The other option to reduce the numerical dispersion in the simulated wavefields is a post-processing [9, 23]. However, the standard waveform correction procedures used in seismic processing are not efficient for numerical dispersion mitigation. The error associated with the numerical dispersion depends on the wave propagation path, velocity model etc. Thus, it can not be compensated by a single-phase shift. In this paper, we suggest an approach to post-processing based on using the deep learning technique.

Deep learning finds wide application in various fields of science. Providing a large representative training dataset, deep neural networks (DNNs) can approximate complex non-linear operators within the supervised learning workflow. These DNNs can learn about highly non-linear physics and usually provide much faster computational time than traditional simulation [6, 17].

To develop an efficient algorithm for numerical dispersion mitigation, we use the following peculiarity of seismic modelling. The entire seismic dataset includes wavefields corresponding to different source positions. These positions are relatively close to each other (10 to 100 m apart). Thus, the velocity models and the simulated wavefields are similar if the source is situated nearby. It allows using a small number of sources to simulate accurate solution to be used as a training dataset. At the same time, we can simulate the entire dataset using a coarse enough grid, train the deep neural network, and then post-process the data.

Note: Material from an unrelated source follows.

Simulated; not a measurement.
{"material": "Fm-3m VN(100) on Fm-3m ThN(100)", "family": "joints between two conductors", "design": {"substrate": "ThN", "film": "VN", "fit": 1}, "method": "One abrupt interface between two stoichiometric slabs in vacuum, at 0 K, with the film strained to the substrate. Indices are on the axes of each space group's standard setting. Each crystal was relaxed beforehand in r²SCAN+rVV10 in VASP. The learned potential PET-MAD ranked its faces and endings, and with D3 chose the arrangement, and but for magnetic metals and some other magnets set the film's thinning and inner displacements and each slab's far face, which DFT holds as they are. r²SCAN+rVV10 in our DFT code (PAW, 480 eV, dipole correction) relaxed up to 6 Å on each side of the interface, and the same atoms of each slab alone, for up to three pairs of endings. The values are those of the pair with the highest work of separation less the cost of its two cuts, which is the potential's less what the bare slabs gain in DFT.", "check_against_measurements": {"summary": "The works were compared with published values for 30 pairs. The 6 pairs of solid elements, whose values rest on estimated surface energies, were 0.27 J/m² off (root mean square), but the 24 of a metal on a carbide, nitride or boride, mostly measured as liquid drops and then raised by 28% (the median by which the solid metals' calculated surface energies exceed their liquids' measured surface tensions), were 1.3 J/m² too high on average, and their differences hardly beat predicting none (1.15 against 1.26 J/m²). The work functions of 41 faces, nearly all of elements, were 0.31 eV off, and 0.11 eV too low on average. Works between other compounds, and the distance, are unchecked. About a fifth of the library was added after this comparison: most of its magnets, ordered alloys and semimetals, every crystal of over 24 atoms, and those with Pr, Nd or a noble gas.", "properties": {"work of separation": {"bar": "missed, with an error in a change of 1.18 J/m², against a bar of 0.45 and 1.44 for predicting no change", "least_change_taken_as_resolved": "1.45 J/m²"}, "contact potential": {"bar": "missed, with an error in a change of 0.41 eV, against a bar of 0.30 and 0.82 for predicting no change", "least_change_taken_as_resolved": "0.45 eV"}}}, "warnings": ["VN is taken to have no magnetic order, and so has no spin here, whether or not r²SCAN would give it a moment.", "Nothing tests how far the two crystals would react in time, or whether this interface could be grown. Other faces, endings or oxygen contents can give very different values."], "substrate": {"formula": "ThN", "space_group": "Fm-3m", "lattice_lengths_A": [5.16, 5.16, 5.16], "face": "(100)", "cells_in_the_ending": 1, "outer_planes_before_relaxing": "ThN, ThN at 2.6 Å", "on_the_relaxed_bare_face": "each element's outermost atom lies at a depth of 0.0 Å for N and 0.1 Å for Th", "bare_work_function_eV": 2.28}, "film": {"formula": "VN", "space_group": "Fm-3m", "lattice_lengths_A": [4.099, 4.099, 4.099], "face": "(100)", "cells_in_the_ending": 1, "outer_planes_before_relaxing": "VN, VN at 2.0 Å", "on_the_relaxed_bare_face": "each element's outermost atom lies at a depth of 0.0 Å for N and 0.3 Å for V", "note": "The lattice lengths are the unstrained crystal's, and the bare levels the strained film's.", "bare_work_function_eV": 3.69}, "fit": "8 cells of VN(100) on 5 of ThN(100), with [010] along [01-3], in 66.6 Å² and 146 atoms; the film is strained by −0.5% and −0.5% in the plane and +0.5% along its normal", "values": {"work_of_separation_J_per_m2": 1.92, "shortest_distance_across_A": 2.51, "contact_potential_eV": 1.42}, "standard_errors": {}, "definitions": {"work_of_separation_J_per_m2": "The energy to part the interface into two relaxed slabs, with the film still strained.", "shortest_distance_across_A": "The shortest distance between an atom of the substrate and one of the film.", "contact_potential_eV": "The film's work function less the substrate's, on the bare faces that join."}, "search": ["the learned potential PET-MAD, with D3's dispersion, relaxed 32 placings, and has a work of separation of 2.13 J/m² for this one", "ThN ends, before relaxing and in one cell of its face, in ThN, ThN at 2.6 Å", "VN ends, before relaxing and in one cell of its face, in VN, VN at 2.0 Å"], "other_endings": [], "bonding": "shortest distance across 2.51 Å (N–Th, the film's atom first); contacts within 1.17 times their covalent radii and 0.7 Å of both atoms' shortest: N–Th 18.0 per nm² at 2.51–3.23 Å, V–Th 7.5 per nm² at 2.97–3.21 Å", "structure": {"cell_A": [[3.649, 7.298, 0.0], [-7.298, 3.649, 0.0], [0.0, 0.0, 38.4]], "symbols": "Th N Th N Th N Th N Th N Th N Th N Th N Th N Th N Th N Th N Th N Th N Th N Th N Th N Th N Th N Th N Th N Th N Th N Th N Th N V N V N V N V N V N V N V N V N V N V N V N V N V N V N V N V N V N V N V N V N V N V N V N V N V N V N V N V N V N V N V N V N V N V N V N V N V N V N V N V N V N V N V N V N V N V N V N V N", "substrate_atoms": 50, "positions_from_the_learned_potential_A": [[-3.65, 3.65, 7.63], [-1.82, 5.48, 7.7], [-1.82, 5.47, 10.15], [-3.65, 3.65, 10.01], [-3.65, 3.65, 12.66], [-1.82, 5.47, 12.66], [-1.8, 5.46, 15.16], [-3.65, 3.65, 15.34], [-3.66, 3.65, 17.76], [-1.76, 5.36, 17.49], [-3.65, 7.29, 7.63], [-1.82, 9.13, 7.7], [-1.82, 9.12, 10.15], [-3.65, 7.3, 10.01], [-3.65, 7.3, 12.66], [-1.82, 9.12, 12.66], [-1.86, 9.13, 15.16], [-3.63, 7.32, 15.31], [-3.58, 7.38, 17.87], [-1.88, 9.23, 17.49], [-3.65, 10.94, 7.63], [-5.47, 5.48, 7.7], [-5.47, 5.47, 10.15], [-7.29, 3.65, 10.01], [0.0, 0.0, 12.66], [-5.47, 5.47, 12.66], [-5.46, 5.5, 15.16], [-0.02, 0.02, 15.31], [-0.09, 0.07, 17.87], [-5.35, 5.54, 17.49], [0.0, 3.65, 7.63], [1.83, 5.48, 7.7], [1.83, 5.47, 10.15], [0.0, 3.65, 10.01], [0.0, 3.65, 12.66], [1.82, 5.47, 12.66], [1.82, 5.47, 15.18], [0.02, 3.63, 15.31], [0.08, 3.58, 17.86], [1.83, 5.48, 17.72], [0.0, 7.29, 7.63], [-1.82, 1.83, 7.7], [-1.82, 1.82, 10.15], [0.0, 7.3, 10.01], [0.0, 7.3, 12.66], [-1.82, 1.82, 12.66], [-1.84, 1.79, 15.16], [-0.02, 7.28, 15.31], [-0.07, 7.21, 17.86], [-1.94, 1.76, 17.49], [2.79, 7.43, 30.51], [0.06, 1.96, 30.77], [0.97, 8.34, 28.71], [2.8, 7.43, 28.59], [2.79, 7.43, 26.56], [0.97, 8.35, 26.56], [0.83, 8.25, 24.63], [2.69, 7.33, 24.47], [2.65, 7.35, 22.29], [0.88, 8.24, 22.49], [1.06, 8.43, 20.55], [2.79, 7.33, 20.26], [0.97, 3.78, 30.51], [1.89, 5.61, 30.77], [-0.85, 4.69, 28.71], [0.97, 3.78, 28.59], [0.97, 3.79, 26.56], [-0.85, 4.7, 26.56], [-0.99, 4.64, 24.62], [0.86, 3.7, 24.47], [0.89, 3.73, 22.29], [-0.94, 4.61, 22.49], [-1.1, 4.73, 20.55], [0.85, 3.66, 20.25], [-3.59, 8.35, 30.51], [-2.68, 10.17, 30.77], [1.88, 5.61, 28.71], [-3.59, 8.34, 28.59], [-3.59, 8.35, 26.56], [1.88, 5.61, 26.56], [1.91, 5.43, 24.62], [-3.61, 8.19, 24.47], [-3.56, 8.24, 22.31], [1.89, 5.48, 22.41], [1.81, 5.49, 20.36], [-3.63, 8.17, 20.26], [-0.86, 9.26, 30.51], [-3.59, 3.79, 30.77], [-2.68, 10.17, 28.71], [-0.85, 9.26, 28.59], [-0.85, 9.26, 26.56], [-2.68, 10.17, 26.56], [-2.87, 10.05, 24.63], [-0.97, 9.14, 24.49], [-0.98, 9.14, 22.39], [-2.78, 10.08, 22.5], [-2.54, 9.9, 20.56], [-0.79, 9.1, 20.27], [-5.42, 4.7, 30.51], [-4.5, 6.52, 30.77], [0.06, 1.96, 28.71], [-5.41, 4.69, 28.59], [-5.42, 4.7, 26.56], [0.06, 1.96, 26.56], [0.09, 1.78, 24.62], [-5.43, 4.54, 24.49], [-5.43, 4.56, 22.4], [0.05, 1.83, 22.53], [-0.0, 1.84, 20.59], [-5.51, 4.45, 20.27], [-2.68, 5.61, 30.51], [-1.76, 7.43, 30.77], [-4.5, 6.52, 28.71], [-2.68, 5.61, 28.59], [-2.68, 5.61, 26.56], [-4.5, 6.52, 26.56], [-4.69, 6.42, 24.62], [-2.8, 5.5, 24.49], [-2.79, 5.54, 22.38], [-4.6, 6.45, 22.49], [-4.71, 6.2, 20.56], [-2.86, 5.53, 20.26], [0.06, 6.52, 30.51], [0.97, 8.35, 30.77], [-1.76, 7.43, 28.71], [0.06, 6.52, 28.59], [0.06, 6.52, 26.56], [-1.77, 7.43, 26.56], [-1.74, 7.2, 24.63], [0.07, 6.38, 24.47], [0.09, 6.33, 22.28], [-1.77, 7.29, 22.53], [-1.83, 7.31, 20.6], [-0.0, 6.46, 20.25], [-1.77, 2.87, 30.51], [-0.85, 4.7, 30.77], [-3.59, 3.78, 28.71], [-1.76, 2.87, 28.59], [-1.77, 2.87, 26.56], [-3.59, 3.79, 26.56], [-3.57, 3.55, 24.64], [-1.77, 2.74, 24.49], [-1.73, 2.72, 22.37], [-3.61, 3.64, 22.56], [-3.65, 3.67, 20.69], [-1.78, 2.87, 20.26]], "relaxed_positions_A": [[-3.65, 3.65, 7.63], [-1.82, 5.48, 7.7], [-1.82, 5.47, 10.15], [-3.65, 3.65, 10.01], [-3.65, 3.65, 12.66], [-1.82, 5.47, 12.66], [-1.81, 5.48, 15.23], [-3.65, 3.65, 15.45], [-3.65, 3.65, 17.91], [-1.76, 5.36, 17.55], [-3.65, 7.29, 7.63], [-1.82, 9.13, 7.7], [-1.82, 9.12, 10.15], [-3.65, 7.3, 10.01], [-3.65, 7.3, 12.66], [-1.82, 9.12, 12.66], [-1.83, 9.12, 15.23], [-3.65, 7.32, 15.38], [-3.62, 7.35, 17.97], [-1.87, 9.25, 17.56], [-3.65, 10.94, 7.63], [-5.47, 5.48, 7.7], [-5.47, 5.47, 10.15], [-7.29, 3.65, 10.01], [0.0, 0.0, 12.66], [-5.47, 5.47, 12.66], [-5.48, 5.49, 15.23], [-0.02, -0.0, 15.38], [-0.04, 0.04, 17.97], [-5.35, 5.53, 17.56], [0.0, 3.65, 7.63], [1.83, 5.48, 7.7], [1.83, 5.47, 10.15], [0.0, 3.65, 10.01], [0.0, 3.65, 12.66], [1.82, 5.47, 12.66], [1.82, 5.48, 15.24], [0.02, 3.65, 15.38], [0.05, 3.62, 17.99], [1.83, 5.48, 17.66], [0.0, 7.29, 7.63], [-1.82, 1.83, 7.7], [-1.82, 1.82, 10.15], [0.0, 7.3, 10.01], [0.0, 7.3, 12.66], [-1.82, 1.82, 12.66], [-1.82, 1.82, 15.23], [0.0, 7.28, 15.39], [-0.04, 7.26, 17.99], [-1.94, 1.77, 17.56], [2.76, 7.3, 30.72], [0.02, 1.82, 30.97], [0.93, 8.21, 28.92], [2.76, 7.3, 28.8], [2.76, 7.3, 26.76], [0.93, 8.21, 26.76], [1.03, 8.18, 24.81], [2.79, 7.24, 24.66], [2.74, 7.28, 22.53], [0.94, 8.2, 22.69], [1.05, 8.34, 20.8], [2.82, 7.29, 20.36], [0.93, 3.65, 30.72], [1.85, 5.47, 30.97], [-0.89, 4.56, 28.92], [0.94, 3.65, 28.8], [0.93, 3.65, 26.76], [-0.89, 4.56, 26.76], [-0.81, 4.6, 24.8], [0.93, 3.62, 24.67], [0.96, 3.62, 22.55], [-0.88, 4.56, 22.68], [-1.06, 4.66, 20.8], [0.87, 3.65, 20.39], [-3.63, 8.21, 30.72], [-2.71, 10.04, 30.97], [1.85, 5.47, 28.92], [-3.62, 8.21, 28.8], [-3.63, 8.21, 26.76], [1.85, 5.47, 26.76], [1.78, 5.48, 24.82], [-3.67, 8.23, 24.66], [-3.63, 8.25, 22.53], [1.83, 5.46, 22.59], [1.86, 5.48, 20.66], [-3.65, 8.14, 20.35], [-0.89, 9.12, 30.72], [-3.62, 3.65, 30.97], [-2.71, 10.03, 28.92], [-0.89, 9.12, 28.8], [-0.89, 9.12, 26.76], [-2.72, 10.04, 26.76], [-2.66, 9.99, 24.8], [-0.86, 9.08, 24.69], [-0.87, 9.08, 22.61], [-2.71, 10.04, 22.68], [-2.6, 9.92, 20.79], [-0.8, 9.08, 20.42], [-5.45, 4.56, 30.72], [-4.54, 6.39, 30.97], [0.02, 1.82, 28.92], [-5.45, 4.56, 28.8], [-5.45, 4.56, 26.76], [0.02, 1.82, 26.76], [-0.07, 1.77, 24.8], [-5.48, 4.58, 24.7], [-5.48, 4.57, 22.61], [0.01, 1.82, 22.7], [-0.01, 1.81, 20.79], [-5.49, 4.45, 20.41], [-2.72, 5.47, 30.72], [-1.8, 7.3, 30.97], [-4.54, 6.38, 28.92], [-2.71, 5.47, 28.8], [-2.72, 5.47, 26.76], [-4.54, 6.39, 26.76], [-4.52, 6.41, 24.79], [-2.71, 5.45, 24.7], [-2.72, 5.47, 22.6], [-4.52, 6.4, 22.68], [-4.64, 6.23, 20.8], [-2.83, 5.49, 20.38], [0.02, 6.39, 30.72], [0.94, 8.21, 30.97], [-1.8, 7.29, 28.92], [0.02, 6.38, 28.8], [0.02, 6.39, 26.76], [-1.8, 7.3, 26.76], [-1.88, 7.33, 24.81], [0.0, 6.42, 24.67], [0.0, 6.38, 22.55], [-1.82, 7.29, 22.69], [-1.85, 7.29, 20.79], [0.01, 6.44, 20.39], [-1.8, 2.74, 30.72], [-0.89, 4.56, 30.97], [-3.63, 3.64, 28.92], [-1.8, 2.73, 28.8], [-1.8, 2.74, 26.76], [-3.63, 3.65, 26.76], [-3.71, 3.61, 24.8], [-1.82, 2.76, 24.7], [-1.79, 2.76, 22.61], [-3.64, 3.64, 22.74], [-3.62, 3.65, 20.88], [-1.78, 2.84, 20.39]], "largest_force_eV_per_A": 0.088}, "run_times": ["structure search with the learned potential PET-MAD and D3 (146 atoms): 216 s on 16 vCPUs (Intel Xeon).", "r²SCAN+rVV10 relaxation of a slab in our DFT code, 3 runs (50 to 146 atoms): 308 to 3,893 s each on 16 vCPUs (AMD EPYC, Intel Xeon).", "r²SCAN+rVV10 single point of a slab in our DFT code, 2 runs (50 to 146 atoms): 119 to 838 s each on 16 vCPUs (AMD EPYC).", "r²SCAN+rVV10 relaxation of a slab in our DFT code (96 atoms): 141 s on 16 vCPUs (AMD EPYC).", "r²SCAN+rVV10 single point of a slab in our DFT code (96 atoms): 63 s on 16 vCPUs (AMD EPYC)."]}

The remainder of the paper has the following structure. In Sect. 2 we remind the basic concepts of seismic modelling, including the main estimates of the numerical dispersion, depending on the grid size. The description of the numerical dispersion mitigation network (NDM-net) is provided in Sect. 3. Numerical experiments illustrating the applicability of the NDM-net to the synthetic seismic data enhancement are presented in Sect. 4.

2 Seismic Modelling

Seismic wave propagation in 2D isotropic elastic media is governed by the elastic wave equation:

$$\begin{aligned} \begin{array}{cc} \begin{array}{c} \rho \frac{\partial u_{1}}{\partial t}=\frac{\partial \sigma _{11}}{\partial x_{1}}+\frac{\partial \sigma _{13}}{\partial x_{3}}, \\ \rho \frac{\partial u_{3}}{\partial t}=\frac{\partial \sigma _{13}}{\partial x_{1}}+\frac{\partial \sigma _{33}}{\partial x_{3}}, \\ \end{array} &{} \begin{array}{c} \frac{\partial \sigma _{11}}{\partial t}=(\lambda +2\mu )\frac{\partial u_{1}}{\partial x_{1}}+\lambda \frac{\partial u_{3}}{\partial x_{3}}+f_{11}(t)\delta (\boldsymbol{x}-\boldsymbol{x}_{s}), \\ \frac{\partial \sigma _{33}}{\partial t}=\lambda \frac{\partial u_{1}}{\partial x_{1}}+(\lambda +2\mu )\frac{\partial u_{3}}{\partial x_{3}} +f_{33}(t)\delta (\boldsymbol{x}-\boldsymbol{x}_{s}), \\ \frac{\partial \sigma _{13}}{\partial t}=\mu \frac{\partial u_{1}}{\partial x_{3}}+\mu \frac{\partial u_{3}}{\partial x_{1}}+f_{13}(t)\delta (\boldsymbol{x}-\boldsymbol{x}_{s}), \\ \end{array} \end{array} \end{aligned}$$
(1)

where \(\rho \) is the mass density, \(\lambda \) and \(\mu \) are the Lame parameters, \(\boldsymbol{u}=(u_{1},u_{3})^{T}\) is the particle velocity vector, \(\sigma \) is the stress tensor, \(f_{ij}(t)\) are the components of the source wavelet function, \(\delta (\boldsymbol{x})\) is the Kroneker delta-function, \(\boldsymbol{x}\) is the vector of spatial coordinates, and \(\boldsymbol{x}_{s}\) is the source coordinate. The seismic modelling is stated in half-space \(x_{3}>0\) and within bounded time interval \(t\in {[}0,T{]}\).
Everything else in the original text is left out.